Meredith and I enjoy folk museums/villages, where old buildings (usually farmhouses) are preserved so visitors can see how people of yesteryear lived. We’ve been to such museums in Lithuania, Ireland, Scotland, Czechia, and the US. And so it was that we drove the twenty minutes west to St. Fagans National Museum of History, which is the Welsh version of a folk museum.
Often, folk museums tend to be dominated by a brutish living-under-thatch feeling, but St. Fagans surprised me right out of the gate. The first house we saw inside the museum was a two-story red farmhouse from the early 1600s. While it did have a thatched roof, it was unusual in my experience in that the inhabitants painted it red (such houses are usually whitewashed or left natural stone). Supposedly, the red was to keep evil spirts away. But when we were actually under the straw roof, the home was quite comfortable-looking, with multiple rooms and real floors (not dirt).
That mostly set the tone for the day – being surprised at, in general, how comfortable the homes were. Some were as old as the late 1400s, but most were from the 1700s. By comparison, other folk museums we’ve visited had homes from this period that had dirt floors and, at most, two rooms. Mind you, when the guides mentioned how the parents, six children, and a lodger lived in the very small home, then you will understand I’m not ready to sell my own home. I thought most of the homes we saw today were small for two people, let alone six or eight or ten.

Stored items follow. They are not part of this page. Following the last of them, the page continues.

Calculated properties

TiN(100) [Fm-3m]/Ca3BiN(100) [Pm-3m] / r2SCAN+rVV10 / shortest distance across: 1.85 Å / interface dipole: 1.13 eV
Dy(0001) [P63/mmc]/Zr2N2S(0001) [P63/mmc] Schottky contact / r2SCAN+rVV10 with HSE06 band edges (remark: this method failed a lab check: a barrier's change between two metals on one substrate; 4f levels left out) / electron barrier: -0.251 eV / hole barrier: 1.68 eV
Ge2Sb2Te5(0001) [P-3m1]/HfZrO4(001) [P21] [ferroelectric hafnia (100)] / r2SCAN+rVV10 / work of separation: 0.349 J/m² / shortest distance across: 3.15 Å / interface dipole: -0.244 eV
1L-WSSe (S side down) on a Nb2CS2 electrode / r2SCAN+rVV10 / unrelaxed work of separation: 0.360 J/m² / spacing: 3.14 Å / work function of the contact: 5.78 eV / change of vacuum level on adding the sheet: -0.966 eV
tetragonal Hf5Sb4 in I4/m, #87 / r2SCAN / bulk modulus: 56 GPa
Pnma YF3(101) on R-3 BiI3(0001) / r2SCAN+rVV10 with HSE06 band edges / valence offset (film less substrate): -4.25 eV / conduction offset (film less substrate): 4.06 eV
interface of KTaO3 with SrHfO3, strained to KTaO3 (001) / a dielectric-dependent hybrid + SOC / hole barrier from the first layer into the second: 0.172 eV / theoretical first layer's gap: 3.77 eV / theoretical second layer's gap: 6.31 eV
GeO2(110) [P42/mnm] grown on ZnSe(110) [F-43m] / r2SCAN+rVV10 with HSE06 band edges / valence offset (film less substrate): -3.65 eV / conduction offset (film less substrate): -2.24 eV
SrO2(001) [I4/mmm]/Sb2Te2Se(0001) [R-3m] / r2SCAN+rVV10 / work of separation: 0.349 J/m² / shortest distance across: 3.33 Å / interface dipole: -0.00479 eV
Fd-3m PrPt2(111) on P4mm PbTiO3(100) / r2SCAN+rVV10 (remark: this method failed a lab check: work of separation) / work of separation: 2.75 J/m²
InAl3Sb4 in P-43m / r2SCAN+rVV10 / net moment: 0.0 μB per atom
SrBiO3(10-1) [P21/c] grown on AlSb(110) [F-43m] / r2SCAN+rVV10 with HSE06 band edges / valence offset (film less substrate): -0.982 eV / conduction offset (film less substrate): -1.45 eV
| Compound | Space group | Case | Functional | Remark | Result | measured |
|---|---|---|---|---|---|---|
| Nb2SSeTe2 | P3m1 | P3m1 site ordering, fraction of unlike pairs = 27% | r²SCAN+D3(BJ) | - | electronic density of states near the Fermi level (within about 0.4 eV) 0.765 states/eV per atom; E − E(P3m1 order, 8% unlike pairs) 11.68 meV atom⁻¹ | - |
| SrCu2O3 | Pmmn | P = 10 GPa | PBEsol | - | electronic density of states near the Fermi level (within about 0.4 eV) 0.295 states/eV per atom | - |
| Ca2CoNi3 | C2/m | +1.2% uniaxial strain along [010] | r2SCAN | - | electronic density of states near the Fermi level (within about 0.4 eV) 0.729 states/eV per atom; largest atomic spin magnetic moment 1.793 Bohr magnetons; elastic strain energy 0.734 meV atom⁻¹; uniaxial stress σ (positive in tension) 1.235 GPa | - |
| MnTl12 | Im-3 | - | LDA | - | electronic density of states near the Fermi level (within about 0.4 eV) 0.588 states/eV per atom; electron spin polarization in an energy window around EF -17.10 %; largest atomic spin magnetic moment 3.850 Bohr magnetons | - |
| Sc7Ni2Te2 | Imm2 | +1.5% axial strain in the [100] direction | LDA | - | electronic density of states near the Fermi level (within about 0.4 eV) 1.001 states/eV per atom | - |
| V6WPd | Cmmm | - | SOGGA | - | electronic density of states near the Fermi level (within about 0.4 eV) 0.915 states/eV per atom | - |
| Y3InN2 | P63/mmc | at 16 GPa | revTPSS | - | electronic density of states near the Fermi level (within about 0.4 eV) 0.399 states/eV per atom | - |
| MnCu2Sn | I4/mmm | - | PBEsol | not the ground state | electronic density of states near the Fermi level (within about 0.4 eV) 0.469 states/eV per atom; largest atomic spin magnetic moment 3.358 Bohr magnetons; MAE (positive for easy axis) 0.056 meV atom⁻¹; MCA energy density (+ easy axis, − easy plane) 0.625 MJ/m³; orbital magnetic moment of the most magnetic element 0.025 Bohr magnetons | MnCu2Sn (Heusler, Fm-3m): ordered moment = 4.1 μB (for Mn) |
| Si9C7 | P3m1 | P = 8 GPa | GFN1-xTB (tight binding) | - | electronic density of states near the Fermi level (within about 0.4 eV) 0.190 states/eV per atom | - |
| NaLuTe2 | P-6m2 | - | r2SCAN | - | electronic density of states near the Fermi level (within about 0.4 eV) 0.408 states/eV per atom; configurational energy (P63/mmc ordering taken as zero) 297.6 meV atom⁻¹ | - |
| ZrSnSi4CGe5 | R3 | - | PBEsol | - | electronic density of states near the Fermi level (within about 0.4 eV) 0.468 states/eV per atom | - |
| Nb2CoAl4 | Cm | spin-paired calculation | AM05 | - | electronic density of states near the Fermi level (within about 0.4 eV) 0.618 states/eV per atom | - |
| Ir5Ni2Si2Ge2 | P3m1 | using the Co5Ni2Si2Ge2 cell parameters | r2SCAN | - | electronic density of states near the Fermi level (within about 0.4 eV) 0.524 states/eV per atom | - |
| NbTa3Co7Cu | P3m1 | +1.5% shear strain between [1-100] and [0001] | r2SCAN | - | electronic density of states near the Fermi level (within about 0.4 eV) 1.071 states/eV per atom; electron spin polarization in an energy window around EF -1.58 %; largest atomic spin magnetic moment 1.480 Bohr magnetons | - |
| ScFeSb | P63mc | spins ferromagnetic | LDA | - | electronic density of states near the Fermi level (within about 0.4 eV) 1.097 states/eV per atom; electron spin polarization in an energy window around EF -42.15 %; largest atomic spin magnetic moment 1.350 Bohr magnetons | - |
| VMo3S7Se | Cm | -1% axial strain in the [001] direction | rVV10 | - | electronic density of states near the Fermi level (within about 0.4 eV) 0.341 states/eV per atom; elastic strain energy 1.041 meV atom⁻¹; uniaxial stress σ (positive in tension) -1.799 GPa | - |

The museum has about sixty different buildings, including a still-working farm and a manor house. The manor house was a summer home for the very wealthy earl who owned the docks of Cardiff during the coal heyday of 1900. His grandson donated the manor and grounds in 1946 to what would become the museum. The manor and grounds are still immaculately kept.
Some of my favorite buildings from today:
– The one-room school house, of course. My life has been around schools for a long time.
– A church that was restored to how it would have looked before the Reformation. It’s the first church I have seen with bright colors and walls covered in biblical stories. It was very pretty.
– A row of townhouses, with individual house sections set up from different periods in the 1800s and 1900s, even up to the 1980s. I wasn’t too thrilled to see my teen years in a museum of folk history.
– A small farmhouse with box beds (which are beds in a box) that created small private spaces in an otherwise open room. The house was very small, but was furnished smartly.
The museum also realized that most Welsh people from 1890 and on lived in cities, so they started adding early 1900s town buildings, including a hotel, a general store, and a social hall for coal miners. That seemed wise to me.
We mostly finished the day with the manor house and the grounds. The gardens were in bloom, and they were a joy to stroll. We swung by a few more buildings on the way out, including a highly mechanized weaver’s cottage from the late 1800s, but we had to skip the last few buildings we had missed. We got to the museum when the doors opened at 10:00 and closed the place out at 5:00. We needed another thirty minutes. Next time.
We had supper at an inn right outside the museum, which was great in that it got us to about 6:15, so traffic had settled some as we drove back home. Mer has finished up her part of the touring for Wales, meaning that tomorrow through Monday is all my responsibility. I have big shoes to fill.